TechnologyOne incident

Service degradation/ Outage for a subset of customers in ANZ Region for all Releases

TechnologyOne experienced a major incident on February 10, 2025 affecting Ci Anywhere, lasting 2h 50m. The incident has been resolved; the full update timeline is below.

Started: Feb 10, 2025, 03:38 AM UTC
Resolved: Feb 10, 2025, 06:29 AM UTC
Duration: 2h 50m
Detected by Pingoru: Feb 10, 2025, 03:38 AM UTC

Affected components

Ci Anywhere

Update timeline

monitoring Feb 10, 2025, 03:38 AM UTC

Our team has verified this disruption is resolved for the subset of customers in ANZ Region for all Releases. We will monitor the logs for the next 2 hours to ensure no further customers are impacted.
monitoring Feb 10, 2025, 03:39 AM UTC

We are continuing to monitor for any further issues.
investigating Feb 10, 2025, 03:50 AM UTC

We are investigating as our monitoring identified reoccurrence of the issue impacting service for a subset of customer in ANZ Region for all Releases. Due to the investigation, the next update will be provided in 60 minutes, or sooner if new information becomes available.
identified Feb 10, 2025, 03:55 AM UTC

Our team has identified a fix which is being implemented now. We anticipate the implementation of the fix to take 30 minutes to complete and verify.
monitoring Feb 10, 2025, 04:21 AM UTC

Our team has verified the implementation of the fix is complete. We will monitor the logs for the next 2 hours to ensure no further customers are impacted.
resolved Feb 10, 2025, 06:29 AM UTC

After 2 hours of monitoring this incident is now resolved. We apologise for how you and your business may have been affected by this incident.
postmortem Feb 13, 2025, 11:12 PM UTC

**Issue Summary** On 10 February 2025 a partial failure in the network occurred at 1.00pm AEST. This impacted a subset of customers, like those impacted on 3 February 2025, who then experienced a range of 5XX errors, and many users were unable to login. This disruption lasted for 2-3 mins for Production and 3-5 mins for non-production and auto recovered and then reoccurred 30 minutes later with a further 2-3 min disruption for Production and 3-5 min disruption for non-production and again auto recovered.

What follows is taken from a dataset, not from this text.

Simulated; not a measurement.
{"material": "CoTe2", "space_group": "P-3m1 (164)", "method": "Plane-wave PAW DFT in our DFT code, on a perfect, fully ordered crystal, which may really be disordered, or stable only at another pressure or temperature. The main method, r²SCAN, relaxed it at 0 K within its space group, and searched its primitive cell for a lower electronic or magnetic state. Its Fermi surface is in r²SCAN, PBEsol, LAK (the meta-GGA of Lebeda, Aschebrock and Kümmel), HSE06 and r²SCAN with spin–orbit coupling, all from that structure and any moments, with no further search. Spin–orbit coupling is left out unless it's named. The interpolated bands were cut into sheets at a row of energies, for a thermal mean at 295 K, and Chambers's formula was summed over the electrons' semiclassical orbits on them, without magnetic breakdown. Except in any section on phonons, the scattering isn't calculated. Every state is assumed to have either the same mean free path λ or the same relaxation time, whose size then cancels from the weak-field Hall coefficient.", "definitions": "The Hall tensor R is that of E = (R B) × J, and is negative for electrons. Its mean is a third of its trace. The Hall density is 1/|eR|, from that mean, and counts the carriers only for a single round pocket. ρλ is the resistivity times an equal path, and its mean is that of the mean conductivity. The Hall mobility is the size of the mean R over the mean resistivity, so in an anisotropic metal it mixes directions. It's left out where the anisotropy is extreme, or puts it above the mobility for every choice of axes. The ballistic conductance is per area of the named plane. x lies along a, y in the plane of a and b, and z at right angles to both.", "tests": "Our tests, as shares of a Hall tensor's largest component (or of 0.5e-10 m³/C, if that is more), for assumed scattering: in the main method, finer meshes and sheets moved 4,153 metals' tensors at 0 K by a median 0.2%, nine in ten by 1% or less, and the worst by 56%. Coarser sheets, which stand in where the usual ones fail, moved about 60 mostly small cells' at 295 K by a median of under 1% (the larger ones' by under 2%), and by up to 13%, but for 145% in the most anisotropic. In PBEsol, VASP with BoltzTraP2 repeated 128 cells of up to 8 atoms within a median 3% for equal paths and 5% for equal times, though a tenth were over about 20% off, and the worst 74%. The finer settings moved the mean transverse magnetoresistance at 100 T nm by a median 0.3% of itself and up to 10%, and the coarser ones by up to 7%, where it's over 0.001%. HSE06's k-mesh is twice as coarse as the others', and neither it nor the phonons' meshes were tested.", "lab_check": "Our Hall coefficients missed their lab check, which was fixed beforehand for equal paths. In 15 nonmagnetic compounds at room temperature, two of them silicides and none an aluminide, the main method's differed from the measured ones by a median 61%, with one sign wrong, and 5 of 14 elements' signs were wrong too. For equal times the compounds' differed by 56%, with no sign wrong. With the phonons' own scattering they differed by 39%, with no sign wrong, in the 14 that gave a value. Most of the measurements are of films or were read off figures, and three doubtful ones were left out. Other studies of three of our worst misses, which we looked for only afterwards, differ from those used by up to tenfold and lie nearer to ours, so these figures may overstate our errors up to twofold.", "series": ["Crystals in P-3m1 with 2 Te and 1 X in the primitive cell: Hall coefficients"], "doubts": ["Dispersion may matter to its structure, and was left out, so any weakly bound layers or chains may lie too far apart.", "Some of these results are doubtful; see the notes after them."], "with_the_phonons'_scattering": {"method": "The linearised Boltzmann equation was solved at 295 K, at each functional's own 0 K lattice and without spin–orbit coupling, with harmonic phonons and their couplings from density-functional perturbation theory. It leaves out thermal expansion, anharmonicity, defects and all other scattering. The mean free path is ρλ over the resistivity, averaged over three axes.", "by_method": {"r²SCAN": {"Hall_coefficient_1e-10_m3_C": {"field along a": 1.61, "field along c": 0.984, "mean": 1.41}, "resistivity_uohm_cm": {"along a": 21.1, "along c": 51.5, "mean": 26.3}, "mean_free_path_nm": 6.06, "Hall_mobility_cm2_V_s": 5.3, "cell_lengths_A": [3.763, 3.763, 5.673]}, "PBEsol": {"Hall_coefficient_1e-10_m3_C": {"field along a": 0.448, "field along c": 1.16, "mean": 0.683}, "resistivity_uohm_cm": {"along a": 18.5, "along c": 41.5, "mean": 22.7}, "mean_free_path_nm": 6.09, "Hall_mobility_cm2_V_s": 3.0, "cell_lengths_A": [3.732, 3.732, 5.374]}, "RPBE": {"Hall_coefficient_1e-10_m3_C": {"field along a": 1.5, "field along c": 0.456, "mean": 1.15}, "resistivity_uohm_cm": {"along a": 30.1, "along c": 79.0, "mean": 37.9}, "mean_free_path_nm": 4.36, "Hall_mobility_cm2_V_s": 3.0, "cell_lengths_A": [3.812, 3.812, 5.849]}}, "the_resistivity's_lab_check": "This method missed its lab check. At room temperature the main method differed from the measured phonon-limited resistivities of 9 compounds by a factor of 1.7 on average. Studies of one compound can differ by 70%. It differed from 16 less certain values, most of which include defects' resistance, by a factor of 1.9 on average (15 too low)."}, "Hall_coefficient_at_295_K_for_assumed_scattering_1e-10_m3_C": {"r²SCAN": {"equal_mean_free_paths": {"field along a": 2.59, "field along c": 4.07, "mean": 3.08}, "equal_relaxation_times": {"field along a": 2.09, "field along c": 2.78, "mean": 2.32}}, "PBEsol": {"equal_mean_free_paths": {"field along a": 2.43, "field along c": 3.86, "mean": 2.91}, "equal_relaxation_times": {"field along a": 1.68, "field along c": 2.31, "mean": 1.89}}, "LAK": {"equal_mean_free_paths": {"field along a": 2.76, "field along c": 4.2, "mean": 3.24}, "equal_relaxation_times": {"field along a": 2.65, "field along c": 3.32, "mean": 2.87}}, "HSE06": {"equal_mean_free_paths": {"field along a": 2.93, "field along c": 4.33, "mean": 3.4}, "equal_relaxation_times": {"field along a": 2.99, "field along c": 3.86, "mean": 3.28}}, "r²SCAN with spin–orbit coupling": {"equal_mean_free_paths": {"field along a": 2.51, "field along c": 4.26, "mean": 3.09}, "equal_relaxation_times": {"field along a": 1.28, "field along c": 2.31, "mean": 1.62}}}, "its_mean_for_equal_paths": {"sign": "All 5 methods with a value have it positive, though they share that assumption.", "range_across_methods_1e-10_m3_C": 0.49, "as_percent_of_their_mean_size": 16.0}, "from_that_mean": {"r²SCAN": {"sign": "as of holes", "Hall_density_1e22_per_cm3": 2.02, "Hall_density_per_atom": 0.469, "Hall_mobility_for_each_nm_of_path_cm2_V_s": 1.94}, "PBEsol": {"sign": "as of holes", "Hall_density_1e22_per_cm3": 2.15, "Hall_density_per_atom": 0.498, "Hall_mobility_for_each_nm_of_path_cm2_V_s": 1.88}, "LAK": {"sign": "as of holes", "Hall_density_1e22_per_cm3": 1.93, "Hall_density_per_atom": 0.446, "Hall_mobility_for_each_nm_of_path_cm2_V_s": 2.01}, "HSE06": {"sign": "as of holes", "Hall_density_1e22_per_cm3": 1.84, "Hall_density_per_atom": 0.426, "Hall_mobility_for_each_nm_of_path_cm2_V_s": 2.13}, "r²SCAN with spin–orbit coupling": {"sign": "as of holes", "Hall_density_1e22_per_cm3": 2.02, "Hall_density_per_atom": 0.468, "Hall_mobility_for_each_nm_of_path_cm2_V_s": 1.85}}, "by_band_in_r²SCAN_for_equal_paths": {"about": "The bands near the Fermi level, upwards in energy, but for those with next to no part. Two that a screw axis sticks together on a face of the zone count as one.", "bands": [{"percent_of_the_conductivity": 11.1, "part_of_the_mean_Hall_coefficient_1e-10_m3_C": 1.01}, {"percent_of_the_conductivity": 28.7, "part_of_the_mean_Hall_coefficient_1e-10_m3_C": 0.681}, {"percent_of_the_conductivity": 60.2, "part_of_the_mean_Hall_coefficient_1e-10_m3_C": 1.39}]}, "magnetoresistance": {"about": "The rise of the resistivity in a field, in % and to no finer than 0.001, for equal paths. It depends only on the field times the path. A mean is over fields and currents along x, y and z. These values have no lab check.", "transverse_mean": {"r²SCAN": {"100 T nm": 0.3, "1000 T nm": 15.0}, "PBEsol": {"100 T nm": 0.4, "1000 T nm": 16.0}, "LAK": {"100 T nm": 0.29, "1000 T nm": 14.0}, "HSE06": {"100 T nm": 0.49, "1000 T nm": 15.0}, "r²SCAN with spin–orbit coupling": {"100 T nm": 0.26, "1000 T nm": 14.0}}, "longitudinal_mean": {"r²SCAN": {"100 T nm": 0.24, "1000 T nm": 12.0}, "PBEsol": {"100 T nm": 0.3, "1000 T nm": 14.0}, "LAK": {"100 T nm": 0.21, "1000 T nm": 11.0}, "HSE06": {"100 T nm": 0.28, "1000 T nm": 10.0}, "r²SCAN with spin–orbit coupling": {"100 T nm": 0.23, "1000 T nm": 13.0}}, "in_r²SCAN_at_100_T_nm": {"field along x": {"current along x": 0.12, "current along y": 0.16, "current along z": 0.34}, "field along y": {"current along x": 0.16, "current along y": 0.12, "current along z": 0.34}, "field along z": {"current along x": 0.39, "current along y": 0.39, "current along z": 0.48}}}, "Fermi_surface": {"r²SCAN": {"rho_lambda_1e-16_ohm_m2": {"along a": 12.7, "along c": 31.6, "mean": 15.9}, "mean_speed_1e5_m_s": 6.35, "ballistic_conductance_1e15_S_m2": {"(0001)": 0.33, "(10-10)": 0.539, "(11-20)": 0.545, "(10-11)": 0.489}}, "PBEsol": {"rho_lambda_1e-16_ohm_m2": {"along a": 12.4, "along c": 30.8, "mean": 15.5}, "mean_speed_1e5_m_s": 5.87, "ballistic_conductance_1e15_S_m2": {"(0001)": 0.343, "(10-10)": 0.553, "(11-20)": 0.563, "(10-11)": 0.509}}, "LAK": {"rho_lambda_1e-16_ohm_m2": {"along a": 12.9, "along c": 31.8, "mean": 16.1}, "mean_speed_1e5_m_s": 6.72, "ballistic_conductance_1e15_S_m2": {"(0001)": 0.321, "(10-10)": 0.531, "(11-20)": 0.534, "(10-11)": 0.477}}, "HSE06": {"rho_lambda_1e-16_ohm_m2": {"along a": 13.1, "along c": 28.4, "mean": 16.0}, "mean_speed_1e5_m_s": 8.62, "ballistic_conductance_1e15_S_m2": {"(0001)": 0.339, "(10-10)": 0.532, "(11-20)": 0.527, "(10-11)": 0.47}}, "r²SCAN with spin–orbit coupling": {"rho_lambda_1e-16_ohm_m2": {"along a": 13.3, "along c": 34.5, "mean": 16.7}, "mean_speed_1e5_m_s": 5.87, "ballistic_conductance_1e15_S_m2": {"(0001)": 0.307, "(10-10)": 0.516, "(11-20)": 0.523, "(10-11)": 0.459}}}, "at_0_K": {"Hall_coefficient_1e-10_m3_C": {"r²SCAN": {"equal_mean_free_paths": {"field along a": 2.59, "field along c": 4.07, "mean": 3.08}, "equal_relaxation_times": {"field along a": 2.09, "field along c": 2.77, "mean": 2.32}}}, "largest_change_of_a_component_with_finer_meshes_and_sheets_in_r²SCAN": {"equal_mean_free_paths": {"1e-10_m3_C": 0.005, "percent_of_the_largest_component": 0.1}, "equal_relaxation_times": {"1e-10_m3_C": 0.003, "percent_of_the_largest_component": 0.1}}}, "copper_calculated_likewise": {"Hall_coefficient_at_295_K_1e-10_m3_C": {"with_the_phonons'_scattering": {"r²SCAN": -0.399, "PBEsol": -0.389, "RPBE": -0.477}, "equal_mean_free_paths": {"r²SCAN": -0.357, "PBEsol": -0.358, "LAK": -0.35, "HSE06": -0.375}, "equal_relaxation_times": {"r²SCAN": -0.452, "PBEsol": -0.453, "LAK": -0.444, "HSE06": -0.472}}, "transverse_magnetoresistance_at_100_T_nm_percent": {"r²SCAN": 0.027, "PBEsol": 0.027, "LAK": 0.027, "HSE06": 0.028}}, "structure_in_r²SCAN": {"conventional_cell": {"lengths_A": [3.7626, 3.7626, 5.6734], "angles_deg": [90.0, 90.0, 120.0]}, "primitive_vectors_A": [[3.7626, 0.0, 0.0], [-1.8813, 3.2585, 0.0], [0.0, 0.0, 5.6734]], "fractional_sites": [["Co", 0.0, 0.0, 0.0], ["Te", 0.3333, 0.6667, 0.2326], ["Te", 0.6667, 0.3333, 0.7674]]}, "notes_on_the_results": {"doubts": ["In HSE06 the program warned of a possible lower state, with a gap or unpaired spins, though true metals can get that warning too. None was searched for.", "In r²SCAN its ρλ differs 2.5-fold between directions, so a polycrystal's Hall coefficient can lie far from this mean."]}, "run_times": ["r²SCAN relaxation of the crystal, with a search for lower electronic states, in our DFT code (3 atoms): 92 s on 32 vCPUs (Intel Xeon).", "r²SCAN Fermi sheets at 295 K, with their orbits in a magnetic field, in our DFT code (3 atoms): 69 s on 16 vCPUs (Intel Xeon).", "r²SCAN Fermi sheets at 0 K, with their orbits in a magnetic field, in our DFT code, 2 runs (3 atoms): 21 to 61 s each on 16 vCPUs (Intel Xeon).", "PBEsol Fermi sheets at 295 K, with their orbits in a magnetic field, in our DFT code (3 atoms): 32 s on 16 vCPUs (Intel Xeon).", "LAK Fermi sheets at 295 K, with their orbits in a magnetic field, in our DFT code (3 atoms): 33 s on 16 vCPUs (Intel Xeon).", "HSE06 Fermi sheets at 295 K, with their orbits in a magnetic field, in our DFT code (3 atoms): 131 s on 16 vCPUs (Intel Xeon).", "r²SCAN with spin–orbit coupling Fermi sheets at 295 K, with their orbits in a magnetic field, in our DFT code (3 atoms): 49 s on 16 vCPUs (AMD EPYC).", "r²SCAN phonons and their Hall coefficient, in our DFT code (3 atoms): 691 s on 32 vCPUs (AMD EPYC 9755).", "PBEsol relaxation of the crystal, with a search for lower electronic states, in our DFT code (3 atoms): 31 s on 32 vCPUs (AMD EPYC).", "PBEsol phonons and their Hall coefficient, in our DFT code (3 atoms): 388 s on 32 vCPUs (AMD EPYC).", "RPBE relaxation of the crystal, with a search for lower electronic states, in our DFT code (3 atoms): 58 s on 32 vCPUs (AMD EPYC 9755).", "RPBE phonons and their Hall coefficient, in our DFT code (3 atoms): 324 s on 32 vCPUs (AMD EPYC)."]}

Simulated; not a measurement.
{"formula": "Hf4Rh3Cu", "space_group": "I4/mmm", "property": "plasma frequency and Fermi velocity", "method": {"name": "r²SCAN", "program": "The DFT code and BoltzTraP2 26.3.1", "known_error": "In our tests on 28 metals, its plasma frequencies missed the measured ones by 13% in the median and were mostly too high, most of all in the magnets Fe and FeSn, at 1.7 and 2.6 times the measured."}, "notes": ["BoltzTraP2 interpolated the bands from 918 irreducible k-points. The sums over the Fermi surface are at 300 K, without spin–orbit coupling. The plasma frequency is Drude's, unscreened. All electrons are taken to have one mean free path λ, which isn't calculated. Correlations that make electrons heavier are left out."], "structure": {"cell": {"a": 4.649, "c": 12.692}, "sites": [["Hf", "8g", 0, 0.5, 0.1248], ["Rh", "2a", 0, 0, 0], ["Rh", "4e", 0, 0, 0.2557], ["Cu", "2b", 0, 0, 0.5]], "relaxed_in": "r²SCAN", "starting_structure": "a calculated one from the Alexandria database"}, "values": {"plasma_frequency_eV": 4.67, "rms_fermi_velocity_1e5_m_per_s": 4.53, "resistivity_times_mean_free_path_1e-16_ohm_m2": 11.0, "lowest_plasma_frequency_eV": 4.25, "highest_plasma_frequency_eV": 4.86, "resistivity_times_mean_free_path_along_best_axis_1e-16_ohm_m2": 10.1, "resistivity_times_mean_free_path_along_worst_axis_1e-16_ohm_m2": 13.4}, "ground_state": {"method": "r²SCAN", "program": "dft", "energy_above_hull_meV_per_atom": 62, "magnetic_order": "none"}, "notes_on_the_results": {"notes": ["The plasma frequency is 4.86 eV in the ab plane and 4.25 along c, with a root mean square of 4.67. On their own k-mesh, these sums have 0.70 states per eV and atom at the Fermi level.", "The resistivity times λ is 10.1 × 10⁻¹⁶ Ω m² in the ab plane and 13.4 along c, with a harmonic mean of 11.0."]}, "run_times": {"this_property": ["r²SCAN single point with band energies, 2 runs (8 atoms, 400 k-points): 19 s (bands at 60 k-points) and 28 s (bands at 153 k-points) on 4 vCPUs (AMD EPYC).", "r²SCAN single point with band energies, 5 runs (8 atoms, 400 k-points): from 14 s (bands at 320 k-points) to 25 s (bands at 918 k-points) on 16 vCPUs (AMD EPYC), summing to 96 s.", "BoltzTraP2, band interpolation and Boltzmann transport, 4 runs (8 atoms, 7 bands): from 4 s (60 irreducible k-points) to 8 s (918 irreducible k-points) on 4 vCPUs (AMD EPYC), summing to 23 s.", "Together these used 30 vCPU-minutes."]}}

Preventative actions began being applied progressively across regions from 2pm on 10/2/2025. **Root Cause** A partial failure on managed DNS caused network instability leading to intermittent access to application infrastructure. **Corrective Actions** The managed DNS was automatically recovered. **Preventative Actions** Implemented configuration changes in managed DNS based on recommendations from our upstream provider who reviewed the workload patterns to provide additional resilience to the service.